A couple of later clarifications to my original post ...
- the monotonic non-decreasing functions mapping $[0, 1] \to [0, 1]$ are surjective - it appears from the comments that this was misunderstood.
- Prof. Raussen has kindly assisted me in understanding the proofs in the paper, and I will at some point post an answer giving the proof.
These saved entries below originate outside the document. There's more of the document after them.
With HSE06+D3(BJ), we obtain for stibnite antimony(III) sulfide (-1.5% uniaxial strain along [001]) a calculated smallest valence-to-conduction band gap at the same k-point of 1.920 eV. As measured, unstrained Sb2S3 (Pnma) has a smallest direct gap of 1.72 eV (single crystal, optical absorption). Calculations on Mg2YSbO6 in #146 (+2.4% shear strain between [0001] and [1-100]) with r2SCAN yield a calculated smallest valence-to-conduction band gap at the same k-point of 4.407 eV. With HSE06, we obtain for hemusite (Cu6SnMoS8) (+1.8% shear strain between [110] and [001]) a calculated smallest valence-to-conduction band gap at the same k-point of 1.815 eV, a directional harmonic mean hole mass ⟨1/mh*⟩⁻¹ of 0.625 m_e, a strain energy of 0.608 meV/atom and a shear stress component of 0.537 GPa. Calculations on zinc telluride in #136 (+3% shear strain between [110] and [001]) with HSE06 yield a calculated smallest valence-to-conduction band gap at the same k-point of 2.209 eV, a median photon energy hν for optical transitions of 5.358 eV, a strain energy of 1.602 meV/atom and a shear stress component of 0.561 GPa. Measurements on unstrained ZnTe (F-43m) find a band gap of 2.26 eV (298 K). Calculations on RuIn3 in #136 (-2.4% uniaxial strain along [100], other dimensions held) with HSE06 yield a calculated smallest valence-to-conduction band gap at the same k-point of 1.134 eV, a strain energy of 8.254 meV/atom and a uniaxial stress (tension positive) of -4.473 GPa. With HSE06, we obtain for CaSiP2O8 in #15 (-2.4% uniaxial strain along [001]) a calculated smallest valence-to-conduction band gap at the same k-point of 8.010 eV. Calculations on ZnInGaSe3Te in #1 (+2.4% uniaxial strain along [100]) with HLE17 yield a calculated smallest valence-to-conduction band gap at the same k-point of 1.565 eV. Calculations on C2H8N2 in #14 (at 4 GPa) with HSE06+D3 yield a calculated smallest valence-to-conduction band gap at the same k-point of 6.235 eV.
Within HSE06, CrOCl [Pmmn] is found to have an optical dielectric constant of 4.04, a refr. index of 2.01, a Δn of 0.289, a reflectance in the transparent region below the gap of 0.113 and an optical polarizability of 5.70 Å³ per formula unit.
Cs<sub>2</sub>Mg(SCN)<sub>4</sub>·2H<sub>2</sub>O [C2/c] was studied in r²SCAN and r²SCAN+rVV10, where its optical dielectric constant equals 2.88, its ionic part of the relative permittivity equals 2.65, its refr. index equals 1.70, its Δn equals 0.175, its reflectance in the transparent region below the gap equals 0.067 and its optical polarizability equals 33.0 Å³ per formula unit.
Within HSE06, Cu3NbTe2Se2 [Cmm2] is found to have an optical dielectric constant of 7.47, a refr. index of 2.73, a Δn of 0.142, a reflectance in the transparent region below the gap of 0.215 and an optical polarizability of 31.2 Å³ per formula unit.
Within r²SCAN+U and HSE06, AlCo<sub>2</sub>O<sub>4</sub> [Imma] is found to have an optical dielectric constant of 4.53, an ionic part of the relative permittivity of 4.31, a refr. index of 2.13, a Δn of 0.101, a reflectance in the transparent region below the gap of 0.130 and an optical polarizability of 8.56 Å³ per formula unit.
formula & space group & functional & computed VBM–CBM gap [eV] \\
\hline
orthorhombic Sr$_{3}$MgGeN$_{4}$ & Pnna, No. 52 & evGW0 & 2.96 \\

In outline, the result depends on three others......
a) Given a countable set of points in [0, 1] - "stop values" - one can construct an element of $\mathscr M$ with non-trivial (closed) intervals - "stop intervals" - that map to these points.
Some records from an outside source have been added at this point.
Computed values

formula  space group  system  functional  remark  result
orthorhombic WMo2ReS8  Pmm2, no. 25  -1.2% uniaxial strain parallel to [010]  rev-vdW-DF2  -  DOS near E<sub>F</sub> (about ±0.4 eV) 0.241 states/eV per atom; E(ε) − E(0) 0.605 meV/atom; tension-positive uniaxial stress -0.696 GPa
Ni<sub>7</sub>Si<sub>4</sub>  #187  (0001)-plane biaxial strain: +1%  PBEsol  -  DOS near E<sub>F</sub> (about ±0.4 eV) 0.491 states/eV per atom; E(ε) − E(0) 3.108 meV/atom; mean in-plane stress σ<sub>∥</sub> (positive = tensile) 4.665 GPa
S<sub>7</sub>SeVW<sub>3</sub>  #156  -  PBE+D3(BJ)  -  DOS near E<sub>F</sub> (about ±0.4 eV) 0.160 states/eV per atom; spin polarisation of the electronic states near the Fermi level -22.57 %; maximum site-projected spin moment 0.706 μB
Li2SrTa2S7  I4/mmm  -  PBE  doubtful  DOS near E<sub>F</sub> (about ±0.4 eV) 0.155 states/eV per atom
NbSe<sub>8</sub>Si<sub>3</sub>  #221  at 4.5 GPa  PBE  -  DOS near E<sub>F</sub> (about ±0.4 eV) 0.548 states/eV per atom
ordered V<sub>5</sub>Sn<sub>1.5</sub>Si<sub>1.5</sub>  #189  (10-10)-plane biaxial strain: -1.2%  r²SCAN  -  DOS near E<sub>F</sub> (about ±0.4 eV) 0.732 states/eV per atom; E(ε) − E(0) 3.885 meV/atom; mean in-plane stress σ<sub>∥</sub> (positive = tensile) -3.436 GPa
Al<sub>6</sub>As<sub>3</sub>P<sub>2</sub>Sb  #156  -  PBEsol  -  DOS near E<sub>F</sub> (about ±0.4 eV) 0.311 states/eV per atom
NbS<sub>4</sub>Te<sub>4</sub>W<sub>3</sub>  #6  -  LAK  -  DOS near E<sub>F</sub> (about ±0.4 eV) 0.316 states/eV per atom
TiMoSe4  Pmma  at 3 GPa  PBE+D3(BJ)  -  DOS near E<sub>F</sub> (about ±0.4 eV) 0.598 states/eV per atom
Mg<sub>14</sub>SbSn  #38  -  PBEsol  -  DOS near E<sub>F</sub> (about ±0.4 eV) 0.418 states/eV per atom
Mg14SiPb  Amm2  -  r²SCAN  -  DOS near E<sub>F</sub> (about ±0.4 eV) 0.381 states/eV per atom
Ag<sub>5</sub>Au<sub>3</sub>Sn<sub>8</sub>  #6  -  PBEsol  -  DOS near E<sub>F</sub> (about ±0.4 eV) 0.345 states/eV per atom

Calculated properties

DFT-PBEsol run on Si(001)-2×1 with all other surface sites capped by H, band of the antisymmetric Si-H stretch of SiH3 bonded to Ge (2 modes per cell) at the reacting site after the step SiH3CH3(g) → SiH3* + CH3* (at neighbouring atoms of two dimers in one row (bare Ge and bare Ge)), 2.4 nm² cell (remark: not checked against measurements; the product may have lower forms; rough, from few k-points) finished: infrared intensity per cell, sum of the two in-plane polarizations = 190 km/mol
DFT-r2SCAN run on monoclinic zirconia [P2_1/c], Rh substitutional on Zr, net spin 1 μB at charge -2 and 0 μB at charge -3 (remark: one charge is never the lowest (negative U); such barriers missed their lab check, and real ones can be far lower) finished: E_b,n (classical, CC diagram, q = -2 before capture) = 0.02 eV, E_b (Marcus), electron capture, q = -2 = 0.01 eV
r2SCAN+rVV10 run on initially unpassivated copper (110) surface with sulfur adsorbed to an areal density of 5.6 atoms/nm², reaction H2S(g) → S(surface) + H2(g), 0.72 nm² cell (remark: this method missed its lab check) finished: mean reaction energy between zero coverage and this coverage = -1.86 eV
ωB97M-V//ωB97X-D3(BJ) run on gas-phase dissociation HfF4(SMe2)⁻ (in loosely held pieces) → HfF3(SMe2) + F⁻ (remark: not checked against measurements) finished: fragmentation energy at 0 K = 4.37 eV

Computed values

We ran DFT-HSE06 on a tin atom occupying an aluminum lattice site (Sn_Al) (2-fold site) in Al9BaMn2 [P6/mmm] (3.7% Sn doping) and found that its near-Fermi-level density of states (DOS, window half-width ≈ 0.4 eV) is 0.256 states/eV per atom, its spin polarization near EF is -38.93 %, its net spin magnetization integrated over the cell is 11.83 μB and its largest atomic spin magnetic moment is 2.817 μB.
We ran DFT-PBEsol on a (10-10)-oriented surface of Co2Fe7 [P-3m1] (film thickness 10.3 Å) and found that its mean nearest-neighbour (NN) spacing is 2.365 Å, its slab thickness d between the centres of the outermost atoms is 9.069 Å and its shortest nearest-neighbor distance is 2.257 Å.
We ran DFT-r2SCAN on Cs2Pb2STe2 [C2/m] and found that its average volume per atom is 44.5 Å³/atom.
We ran DFT-r2SCAN on Pd8Au [I4/mmm] and found that its average volume per atom is 15.2 Å³/atom.
We ran DFT-r2SCAN on Co2GePSr [I4mm] and found that its ΔEf is -0.61 eV/atom.
When a (110)-oriented surface of zinc-blende BP (film thickness 19.2 Å) is calculated with DFT-r2SCAN, the computed minimum direct energy gap is 1.727 eV. Experiment gives BP (F-43m) a smallest direct gap of 4.25 eV (film, photo- and electroreflectance).
We ran vdW-DF3-opt1 on a (100)-oriented surface of Mg4Zr5 [I4/mmm] (film thickness 9.4 Å) and found that its near-Fermi-level density of states (DOS, window half-width ≈ 0.2 eV) is 1.241 states/eV per atom.
We ran r2SCAN+SOC on a (110)-oriented surface of Al5Fe3 [P4/mmm] (film thickness 4.1 Å) and found that its near-Fermi-level density of states (DOS, window half-width ≈ 0.2 eV) is 0.469 states/eV per atom, its largest atomic spin magnetic moment is 2.468 μB and its largest single-atom μ_orb (magnitude) is 0.055 μB.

r2SCAN+SOC predicts that tetragonal ZnNiLa<sub>2</sub>B (P4/mmm) has a volume of 22.4 Å^3/atom.
LDA predicts that B2 VFe has a volume of 11.1 Å^3/atom. Measurements on it find a volume of 12.32 Å³/atom (diffraction).
PBEsol gives tetragonal ZnMgBa<sub>2</sub>Ge<sub>2</sub> (P-4m2) a volume of 26.4 Å^3/atom.
r2SCAN+rVV10 predicts that Ti2NbAl5 (Pmmm) has a volume of 15.9 Å^3/atom.
r2SCAN gives rhombohedral HgLi<sub>4</sub>Sb<sub>2</sub> (R-3m) a volume of 25.9 Å^3/atom.
HSE06 gives tetragonal Zn<sub>2</sub>SnCdTe<sub>4</sub> (I-4) a volume of 34.4 Å^3/atom.
r2SCAN predicts that monoclinic NiCoZr<sub>2</sub> (P2<sub>1</sub>/m) (4 GPa) has a volume of 15.8 Å^3/atom.
MS1 gives CsRbO (F-43m) a volume of 29.3 Å^3/atom.
PBEsol gives monoclinic Sn<sub>2</sub>BaTl<sub>2</sub>Te<sub>4</sub> (C2/m) a volume of 34.5 Å^3/atom.
SevenNet-0 (machine-learned potential) predicts that orthorhombic TaSi (Pnma) (+0.5% uniaxial deformation along [001]) has a volume of 15.4 Å^3/atom.
HISS gives trigonal Sc<sub>2</sub>LaNC<sub>2</sub> (P-3m1) a volume of 14.5 Å^3/atom.
r2SCAN predicts that orthorhombic Pb<sub>3</sub>Ge<sub>5</sub> (Amm2) ((010) biaxial strain, ε = +0.75%) has a volume of 29.8 Å^3/atom.
r2SCAN gives tetragonal CaSe<sub>2</sub> (I4/mcm) a volume of 24.7 Å^3/atom.
CHGNet 0.3.0 (machine-learned potential) predicts that tetragonal BaO<sub>2</sub> (+0.75% uniaxial deformation along [110]) has a volume of 17.5 Å^3/atom. In experiments on unstrained BaO2 (I4/mmm), the volume is 16.33 Å³/atom (diffraction).
MS-PBEl predicts that cubic GaOs (Pm-3m) has a volume of 13.7 Å^3/atom.
SG4 predicts that rutile RuO<sub>2</sub> has a volume of 10.3 Å^3/atom. Experimentally, it has a volume of 10.46 Å³/atom (diffraction).
PET-OMAD-S (machine-learned potential) predicts that monoclinic SnSiGe<sub>2</sub> (Pm) (+1% uniaxial deformation along [010]) has a volume of 24.9 Å^3/atom.
HSE06 gives orthorhombic Ir<sub>5</sub>Mo (Cmmm) (8 GPa) a volume of 13.9 Å^3/atom.
r2SCAN predicts that tetragonal GaAgSe<sub>2</sub> (P4<sub>2</sub>/m) has a volume of 31.2 Å^3/atom. In experiments on GaAgSe2 (I-42d), the volume is 24.42 Å³/atom (diffraction).
r2SCAN predicts that NbVBr6 (I4/mmm) has a volume of 34.9 Å^3/atom.
HSE06 predicts that tetragonal CoNbTi<sub>4</sub> (P4/mmm) has a volume of 16.2 Å^3/atom.
r2SCAN gives rhombohedral Zn<sub>3</sub>AuAl<sub>2</sub> (R-3m) a volume of 16.0 Å^3/atom.
r2SCAN predicts that tetragonal SiS2 (I-42d) (-1.6% biaxial strain in the (110) plane) has a volume of 21.9 Å^3/atom. When unstrained SiS2 (I-42d) is measured, the volume is 21.34 Å³/atom (diffraction).
HSE12s gives CaAuZn2Pb (I4mm) a volume of 22.9 Å^3/atom.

b) an element of $\mathscr M$ has at most countably many stop values.
c) If the stop values of $\phi \subset $ stop values of $\eta$ then there is $\psi$ such that $\eta = \phi \circ \psi$ (all functions being elements of $\mathscr M$).
Let $\mathscr M$ be the set of continuous monotonic non-decreasing functions mapping $[0, 1] \to [0, 1]$.
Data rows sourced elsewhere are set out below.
Computed values

With DFT-PBE, we obtain for NiRu3Si8 (R-3m, rhombohedral) (with the lattice vectors of Co3NiSi8) a theoretical bandgap of 0.00 eV.
Calculations on NiPtCoFe (Pm, monoclinic) with DFT-PBEsol yield a mean atomic volume of 11.9 Å³ per atom.
Calculations on ordered Sn0.5Si0.5O2 (Cmmm, orthorhombic) ((100) biaxial strain, ε = +0.8%) with r2SCAN+D3(BJ) yield a theoretical bandgap of 2.38 eV.
With DFT-r2SCAN, we obtain for Mg2Cd2SeTe3 (Cm) (-1.6% uniaxial strain along [001]) a cell parameter a of 16.68 Å, a lattice parameter b of 4.555 Å, a lattice parameter c of 7.689 Å, a theoretical density of 4.702 g/cm^3, a mean nearest-neighbour (NN) spacing of 2.711 Å and a shortest Se–X distance (X in the first shell) of 2.635 Å.
Calculations on SbAsP2 (P1) (+4.5% shear strain between [010] and [100]) with PBE+D3(BJ) yield an energy relative to the unstrained structure of 9.699 meV per atom and a τ of 3.216 GPa.
With PBE+D3(BJ), we obtain for Bi2SSeTe (R3m) a mean atomic volume of 28.8 Å³ per atom.
Calculations on LuYO3 (R32, rhombohedral) ((11-20) biaxial strain, ε = -1%) with DFT-PBE yield a cell parameter a of 5.715 Å, a lattice parameter c of 14.96 Å, a theoretical density of 7.280 g/cm^3, a mean nearest-neighbour (NN) spacing of 2.213 Å, a shortest O–X distance (X in the first shell) of 2.203 Å and a longest O–neighbour distance in the first coordination sphere of 2.367 Å.
With DFT-PBE, we obtain for Ni2CoSi6 (P-3m1, trigonal) ((0001) biaxial strain, ε = +0.5%) a theoretical bandgap of 0.00 eV.
With SevenNet-l3i5+D3(BJ) (machine-learned potential), we obtain for AlGa2As3 (I-4m2, tetragonal) (+2% [110] uniaxial strain) a mean atomic volume of 23.1 Å³ per atom.
Calculations on NbScGe2Te2 (P4mm, tetragonal) with DFT-PBEsol yield a theoretical density of 7.373 g/cm^3, a mean nearest-neighbour (NN) spacing of 2.803 Å, a cell parameter a of 3.798 Å, a lattice parameter c of 8.407 Å and an average of the 9 shortest interatomic distances from the Nb site of 2.870 Å.
With PET-MAD-S 1.6 (machine-learned potential), we obtain for Hf2ZrTiN4 (Pmm2) (+1% biaxial strain in the (001) plane) an energy relative to the unstrained structure of 3.080 meV per atom and a mean in-plane normal stress in the tension-positive convention of 4.293 GPa.
Calculations on VLu (R-3m, rhombohedral) (with the lattice vectors of ScV) with DFT (LDA) (remark: doubtful) yield a theoretical bandgap of 0.00 eV.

First-principles data

| formula | space group | theory | result |
|---|---|---|---|
| InCrZrS3 | Cmcm | DFT-r2SCAN | plasma frequency ω_p 1.23 eV; r.m.s. Fermi speed 2.19 ×10⁵ m/s; ρ_0λ product 79.4 ×10⁻¹⁶ Ω m²; minimum plasma frequency 0.84 eV; maximum plasma energy ħω_p 1.46 eV; electrical resistivity times electron mean free path (ρ·λ) for transport along the best axis 59.1 ×10⁻¹⁶ Ω m² |
| MnIn2Zr2Se6 | C2/m | r²SCAN+rVV10 | cell volume per atom 26.2 Å³ per atom |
Compound	Space group	System	Functional	Electron work function [eV]
Mn-Fe-Ni compound MnFe2Ni	P3m1	(11-20) slab, 4.9 Å film	HSE	3.87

NaMnCrCl6 [R3]; DFT-r2SCAN; theoretical band gap: 1.76 eV
Fe$_3$Sb [I4/mmm]; DFT-r2SCAN; largest atomic moment: 2.82 μB; magnetisation: 1.65 T; size of the spin polarisation at Fermi level: 43 %; lead of parallel spins over the best other order: 84.6 meV per magnetic atom
Cs$_4$NiAg$_2$O$_2$ [P4$_2$/mmc]; DFT-PBE; magnetic moment: 0.22 μB per atom
Ba$_3$LaAs$_3$ [R3c]; HSEsol; volume: 32.5 Å³ per atom
ordered ZrBr$_{1.5}$Cl$_{0.5}$ [Cm], start: r²SCAN; G0W0 from r2SCAN; least direct gap by G0W0 from r2SCAN: 0.97 eV; excess of the least direct gap over the band gap by G0W0 from r2SCAN: 0.00 eV
Zr$_5$VSb$_3$ [P6$_3$/mcm]; DFT-PBE; magnetic moment: 0.00 μB per atom
Ge$_3$VO$_8$ [Cmmm], double counting: following, kelvin: 600; PBEsol+DMFT at 600 K; magnetic ions' share of the states at the poorer edge of that gap: 84 %
Cs$_2$Os$_2$O$_9$ [R$\bar{3}$m]; DFT-r2SCAN; theoretical least direct gap: 1.83 eV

DFT results

We ran DFT-r2SCAN on PtCoAl4 (space group P4/mmm) and found that its atomic volume is 16.0 Å³/atom.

Calculated properties

Compound	Space group	Case	Method	Remark	Result
TiSnTaS6	P3m1	+2% biaxial strain in the (0001) plane, other dimensions held	r2SCAN+D3(BJ)	-	calculated electronic band gap 0.00 eV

Then under the operation of composition $\mathscr M$ is a monoid - a group without inverse: it is easily seen that it is closed, associative and has an identity ($i: [0, 1] \to [0, 1], i(t) = t$).
One also sees that all such functions are surjective (e.g. intermediate value theorem).
In the paper "Reparametrizations of continuous paths - Ulrich Fahrenberg and Martin Raussen" https://arxiv.org/pdf/0706.3560.pdf it seems to be proven that given any $f, g \in \mathscr M$ there are $\mu, \nu \in \mathscr M$ such that $f \circ \mu = g \circ \nu$. I must admit the paper is a little beyond me, and I'm looking for a simple proof for this.
Background.
The paper shows among other things that re-parameterisation of paths is an equivalence relation, which then formalizes the definition of a curve as an equivalence class of paths. Showing symmetry and reflexivity is easy - the proof above is needed to show transitivity.
(The paper also shows that every path is equivalent to a regular path - i.e. one which does not "stop" at any point. An alternate proof for this can be found here https://math.stackexchange.com/q/3317511.)
Here are a few lemmas that appear to provide an answer. Not so, on a second reading, Lemma 2 is not valid..so my answer is simple, but perhaps way too simple.
Lemma 1. Suppose that $\psi$ is a monotonic non-decreasing function mapping $[0,1]$ onto $[0,1]$. Then $\psi$ is continuous.
Lemma 2. Suppose that $f,h\in\mathscr M$ and let $\mu(x)=\sup f^{-1}([0,h(x)])$. Then $\mu$ is a monotonic non-decreasing function mapping $[0,1]$ onto $[0,1]$ (and hence $\mu$ is also continuous), and $h(x)=f(\mu(x))$, that is $h=f\circ\mu$.
Lemma 3. Suppose that $f,g\in\mathscr M$ and let $h=g\circ f$. Then take $\nu=f$, and $\mu$ as in Lemma 2. We have $f\circ\mu=h=g\circ\nu$.
Reason why Lemma 2 is not valid. Suppose that for some $x$ we have that $f^{-1}(h(x))=[a,b]$ for some $a<b$. Then $\mu(x)=b$ (as defined in Lemma 2) and $\mu^{-1}(t)=\emptyset$ if $a<t<b$, so $\mu$ is not onto, and is not continuous. This seems to suggest that my approach letting $\nu=f$ is way too simplistic and won't work, and that a better definition of $\nu$ should take into account non-degenerate intervals on which $f$ is constant. I may think about this later, will leave this answer as is for now.